The word "mode" marks the lines to find; copy every such line from the data below.

····················

Simulation summary

| Compound | System | Method | Remark | Slope of the formation energy with tensile biaxial strain in the (110) plane [meV/%] | Slope of the formation energy with tensile strain under uniaxial stress along [100] [meV/%] |
|---|---|---|---|---|---|
| Nb (niobium) | Ge on a lattice site | GGA-PBEsol | this method makes the host too soft in shear; this method missed its lab check | 20 | 12 |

[DFT (r2SCAN)] yttrium platinum tin phosphide (YPt2SnP) (No. 129): D(E) averaged from about 0.2 eV below to about 0.2 eV above E_F = 0.387 states/eV per atom
[GLLB-SC] calcium zinc phosphide (CaZn2P2) (No. 164), biaxial ε_∥ = -1.5%, (11-20) plane: hole effective mass (harmonic mean over directions) = 0.261 m₀
[DFT-PBEsol] BaTl2 (P63/mmc), +1.5% biaxial strain in the (0001) plane, other dimensions held (remark: doubtful): D(E) averaged from about 0.2 eV below to about 0.2 eV above E_F = 0.197 states/eV per atom
[optB88-vdW] LiAg2 intermetallic (No. 164) (remark: without LO-TO splitting): top zone-centre optical mode = 355 cm⁻¹
[PET-OMat-S (machine-learned potential)] hafnium molybdenum oxide (HfMoO5) (No. 12), uniaxial strain ε = -0.8% along [100]: lowest zone-centre optic mode frequency (negative when imaginary) = 31.97 cm⁻¹
[DFT-PBE] Al2B2N3Sb (No. 38): distance from Sb to its farthest first-shell neighbor = 2.928 Å
[GW (G₀W₀@PBEsol)] zinc-blende GaN (No. 216): computed lowest direct band-gap energy E_dir = 2.924 eV; vs experiment: band gap 3.3 eV (zincblende, 0 K)
[DFT-PBE] Ni (No. 225), ε_biax = -1.5% in the (111) plane, all other strains zero: magnetization M = 0.61 μB/atom; vs experiment: unstrained Ni (Fm-3m): saturation moment per atom 0.606 μB (extrapolated to 0 K)
[DFT-PBE] ZrNiCu intermetallic (No. 189), uniaxial ε_[1-100] = +1.5%, ε_⊥ = 0: mean NN distance = 2.556 Å, shortest Zr–X distance (X in the first shell) = 2.688 Å, distance from Zr to its farthest first-shell neighbor = 2.955 Å
[MS2] ordered In0.5Ga0.5N (No. 156): computed lowest direct band-gap energy E_dir = 0.338 eV; vs experiment: In0.5Ga0.5N (alloy, wurtzite, P63mc): band gap 1.75 eV (film, 295 K, optical absorption)
[DFT-PBEsol] hafnium niobium oxide (Hf2NbO6) (No. 164), uniaxial ε_[1-100] = +1.5%, ε_⊥ = 0: D(E) averaged from about 0.2 eV below to about 0.2 eV above E_F = 0.691 states/eV per atom, E(ε) − E(0) = 2.465 meV per atom, stress along the uniaxial loading direction (positive for tension) = 5.548 GPa
[DFT (r2SCAN)] niobium vanadium nitride (Nb2VN3) (No. 12), biaxial ε_∥ = +3%, (001) plane: unit cell dimension a = 12.38 Å, b-axis lattice constant = 3.006 Å, c-axis length = 7.307 Å, theoretical density = 7.415 g cm⁻³, mean NN distance = 2.124 Å, shortest Nb–X distance (X in the first shell) = 2.078 Å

····················

> REPLY:
[optB88-vdW] LiAg2 intermetallic (No. 164) (remark: without LO-TO splitting): top zone-centre optical mode = 355 cm⁻¹
[PET-OMat-S (machine-learned potential)] hafnium molybdenum oxide (HfMoO5) (No. 12), uniaxial strain ε = -0.8% along [100]: lowest zone-centre optic mode frequency (negative when imaginary) = 31.97 cm⁻¹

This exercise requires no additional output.